A map is not a simple drawing of the earth’s surface, but its model obtained on the basis of certain mathematical laws. First, we pass from the physical earth’s surface onto the mathematical surface – rotational ellipsoid or sphere. This transfer is realised by means of orthogonal projection of physical surface points onto the mathematical surface by using geodetic control network enabling correct geographic location and orientation of map contents within the frame of some co-ordinate network. Afterwards follows the transfer from the rotational ellipsoid surface or sphere into the plane. These projections are called map projections and are the subject of the theory of map projections.

Map projections have been developing parallel with the development of map production and cartography in general. The development of many sciences, technical achievements and the needs of everyday life have gradually initiated wider and wider demands for the production of various topographic and thematic maps in various scales and for various purposes, which requested continuous growth of map projections and improvement of mathematical basis of maps.

The various systems of map projection employed can be expressed as mathematical formulae. Every point on the earth’s surface has a unique location given by its geographical co-ordinates (latitude and longitude). A systematic map projection takes those geographical co-ordinates and translates them into Cartesian co-ordinates on the map by means of a mathematical formula.
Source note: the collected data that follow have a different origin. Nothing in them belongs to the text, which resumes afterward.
Computed values

At the r2SCAN-D4//ωB97X-D3(BJ) level, the gas-phase dissociative electron attachment e⁻ + PI → P + I⁻ (remark: not checked against measurements) shows a thermodynamic threshold energy at 0 K of -0.66 eV.
According to r2SCAN-D4//ωB97X-D3(BJ), the reaction CHI$_3$(g) + e⁻ → CHI$_2$⁺(g) + I(g) + 2e⁻ has a thermodynamic threshold energy at 0 K of 9.49 eV.
At the B2GP-PLYP-D3(BJ)//ωB97X-D3(BJ) level, the gas-phase dissociative ionization e⁻ + C2H3 → C2H2 + H⁺ + 2 e⁻ (parent molecule: vinyl radical) (remark: not checked against measurements) shows a thermodynamic threshold energy at 0 K of 15.03 eV.
According to ωB97M-V//ωB97X-D3(BJ), the gas-phase electron-impact dissociative ionization CF$_3$CH$_2$CHF$_2$ + e⁻ → CHF$_2$⁺ + CF$_3$CH$_2$ + 2e⁻ (parent molecule: 1,1,1,3,3-pentafluoropropane) has a thermodynamic threshold energy at 0 K of 12.67 eV.
At the ωB97M-V//ωB97X-D3(BJ) level, the gas-phase ion-pair formation e⁻ + GaF(OH) → Ga(OH)⁺ + F⁻ + e⁻ (remark: not checked against measurements) shows a thermodynamic threshold energy at 0 K of 9.42 eV.
According to B2GP-PLYP-D3(BJ)//ωB97X-D3(BJ), the gas-phase dissociative ionization e⁻ + GeMeCl3 → GeMeCl2 + Cl⁺ + 2 e⁻ (remark: not checked against measurements) has a thermodynamic threshold energy at 0 K of 16.89 eV.
At the B2GP-PLYP-D3(BJ)//ωB97X-D3(BJ) level, the gas-phase dissociative ionization e⁻ + TiCl(OMe)2 → Ti(OMe)2⁺ + Cl + 2 e⁻ (remark: not checked against measurements) shows a thermodynamic threshold energy at 0 K of 11.23 eV.
At the r2SCAN-D4//ωB97X-D3(BJ) level, the gas-phase dissociative ionization e⁻ + GeMe3(O2CH) → GeMe3⁺ + O2CH + 2 e⁻ (remark: not checked against measurements) shows a thermodynamic threshold energy at 0 K of 10.57 eV.
According to PBE0-D3(BJ)//ωB97X-D3(BJ), the gas-phase dissociative ionization e⁻ + Cu(acac)(SMe2) → Cu(SMe2)⁺ + acac + 2 e⁻ (acac: acetylacetonato) (remark: not checked against measurements) has a thermodynamic threshold energy at 0 K of 9.71 eV.
According to ωB97M-V//ωB97X-D3(BJ), the reaction Ga(NH$_2$)$_3$(g) + e⁻ → Ga(NH$_2$)$_2$⁻(g) + NH$_2$(g) (remark: not checked against measurements) has a thermodynamic threshold energy at 0 K of 2.35 eV.
According to B2GP-PLYP-D3(BJ)//ωB97X-D3(BJ), the gas-phase ion-pair formation e⁻ + WCl5(OH2) → WCl5⁻ + H2O⁺ + e⁻ (remark: not checked against measurements) has a thermodynamic threshold energy at 0 K of 9.82 eV.
According to B2GP-PLYP-D3(BJ)//ωB97X-D3(BJ), the gas-phase dissociative ionization e⁻ + BMe(OMe) → B(OMe) + CH3⁺ + 2 e⁻ (remark: not checked against measurements) has a thermodynamic threshold energy at 0 K of 12.17 eV.
According to ωB97M-V//ωB97X-D3(BJ), the gas-phase electron-impact dissociative ionization e + HNCO → CO⁺ + NH + 2e (parent molecule: isocyanic acid) has a thermodynamic threshold energy at 0 K of 17.96 eV.
According to PBE0-D3(BJ)//ωB97X-D3(BJ), the gas-phase ion-pair formation e⁻ + SnMe(NMe2)2 → SnMe(NMe2)⁺ + NMe2⁻ + e⁻ (remark: not checked against measurements) has a thermodynamic threshold energy at 0 K of 7.97 eV.
According to B2GP-PLYP-D3(BJ)//ωB97X-D3(BJ), the gas-phase dissociative ionization e⁻ + SiF3(Me-amd) → SiF2(Me-amd) + F⁺ + 2 e⁻ (Me-amd: N,N'-dimethylacetamidinato) (remark: not checked against measurements) has a thermodynamic threshold energy at 0 K of 24.25 eV.
According to B2GP-PLYP-D3(BJ)//ωB97X-D3(BJ), the reaction CH$_2$FI(g) + e⁻ → CHFI⁺(g) + H(g) + 2e⁻ (remark: this method's mean absolute error is over its lab check's limit) has a thermodynamic threshold energy at 0 K of 12.19 eV.
At the r2SCAN-D4//ωB97X-D3(BJ) level, the gas-phase ion-pair formation e⁻ + GaH(OiPr) → GaH⁻ + OiPr⁺ (rearranged) + e⁻ (remark: not checked against measurements) shows a thermodynamic threshold energy at 0 K of 7.87 eV.
At the CCSD(T)//ωB97X-D3(BJ) level, dissociative electron attachment to gas-phase CF$_3$CHFCHF$_2$ yielding F⁻ and CF$_3$CHFCHF (parent molecule: 1,1,1,2,3,3-hexafluoropropane) (remark: not checked against measurements) shows a thermodynamic threshold energy at 0 K of 1.65 eV.
At the CCSD(T)//ωB97X-D3(BJ) level, the gas-phase dissociative ionization e⁻ + AlClI → AlI + Cl⁺ + 2 e⁻ (remark: not checked against measurements) shows a thermodynamic threshold energy at 0 K of 15.94 eV.
At the CCSD(T)//ωB97X-D3(BJ) level, the dissociative attachment process e + OF$_2$ → F + OF⁻ in the gas phase (remark: not checked against measurements) shows a thermodynamic threshold energy at 0 K of -0.62 eV.
At the B2GP-PLYP-D3(BJ)//ωB97X-D3(BJ) level, the dissociative attachment process e + CH$_2$FCN → F + CH$_2$CN⁻ in the gas phase (parent molecule: fluoroacetonitrile) (remark: not checked against measurements) shows a thermodynamic threshold energy at 0 K of 2.63 eV.
At the r2SCAN-D4//ωB97X-D3(BJ) level, the gas-phase dissociative ionization e⁻ + PMe2(iPr) → PMe(iPr) + CH3⁺ + 2 e⁻ (remark: not checked against measurements) shows a thermodynamic threshold energy at 0 K of 13.00 eV.
According to ωB97M-V//ωB97X-D3(BJ), the gas-phase dissociative electron attachment e⁻ + SiH3(OtBu) → SiH3⁻ + OtBu (remark: not checked against measurements) has a thermodynamic threshold energy at 0 K of 3.31 eV.
At the r2SCAN-D4//ωB97X-D3(BJ) level, the gas-phase dissociative ionization e⁻ + GeMe3(CH2Ph) → GeMe2(CH2Ph)⁺ + CH3 + 2 e⁻ (remark: not checked against measurements) shows a thermodynamic threshold energy at 0 K of 9.17 eV.
At the B2GP-PLYP-D3(BJ)//ωB97X-D3(BJ) level, the gas-phase dissociative ionization e⁻ + SiMe2(OMe) → SiMe2⁺ + OCH3 + 2 e⁻ (remark: not checked against measurements) shows a thermodynamic threshold energy at 0 K of 11.46 eV.
According to PBE0-D3(BJ)//ωB97X-D3(BJ), the gas-phase dissociative ionization e⁻ + SbHBr → SbBr + H⁺ + 2 e⁻ (remark: not checked against measurements) has a thermodynamic threshold energy at 0 K of 16.08 eV.
At the PBE0-D3(BJ)//ωB97X-D3(BJ) level, the reaction MoO$_2$ClBr(g) + e⁻ → MoOClBr⁺(g) + O(g) + 2e⁻ (remark: not checked against measurements) shows a thermodynamic threshold energy at 0 K of 14.92 eV.
At the r2SCAN-D4//ωB97X-D3(BJ) level, the gas-phase dissociative electron attachment e⁻ + tBuOH → CH3C(CH2)(CH3)OH⁻ + H (parent molecule: tert-butanol) (remark: not checked against measurements) shows a thermodynamic threshold energy at 0 K of 3.66 eV.
At the PBE0-D3(BJ)//ωB97X-D3(BJ) level, the gas-phase dissociative electron attachment e⁻ + ZrCl2Br2 → ZrCl2Br⁻ + Br (remark: not checked against measurements; a ground state's spin is unsure) shows a thermodynamic threshold energy at 0 K of 2.87 eV.
At the ωB97M-V//ωB97X-D3(BJ) level, the gas-phase dissociative electron attachment e⁻ + As(tBu)Cl2 → AsCl2 + tBu⁻ (remark: not checked against measurements) shows a thermodynamic threshold energy at 0 K of 2.61 eV.
According to B2GP-PLYP-D3(BJ)//ωB97X-D3(BJ), the gas-phase dissociative ionization e⁻ + SiMe2I → SiMeI + CH3⁺ + 2 e⁻ (remark: not checked against measurements) has a thermodynamic threshold energy at 0 K of 12.19 eV.
According to PBE0-D3(BJ)//ωB97X-D3(BJ), the gas-phase dissociative ionization e⁻ + Mo(tBu)Cl5 → Mo(tBu)Cl4 + Cl⁺ + 2 e⁻ (remark: not checked against measurements; the neutral has a lower form) has a thermodynamic threshold energy at 0 K of 14.34 eV.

Before the advent of rapid computing power, projecting a map required a great deal of time to calculate, but computer programs are now readily available which allow even very complex map projections to be carried out rapidly.

In converting the 3-D earth to Cartesian co-ordinates, the fixed relationship between all points on the globe cannot be kept and distortions have to be introduced. A map projection may distort angles, areas or distances; any map projection cannot keep more than one of angle, area or distance correct.

Map projections fall into one of a number of groups, but there are four main groups of projections: equal area or equivalent (which keep areas correct), equal distance (or equidistant, which preserve distances in a particular direction, e. g. along the meridians), equal angle (also called conformal which keep angles correct), and hybrid or miscellaneous (where angles, distances nor areas are correct, but area and angle distortions can be somehow acceptable).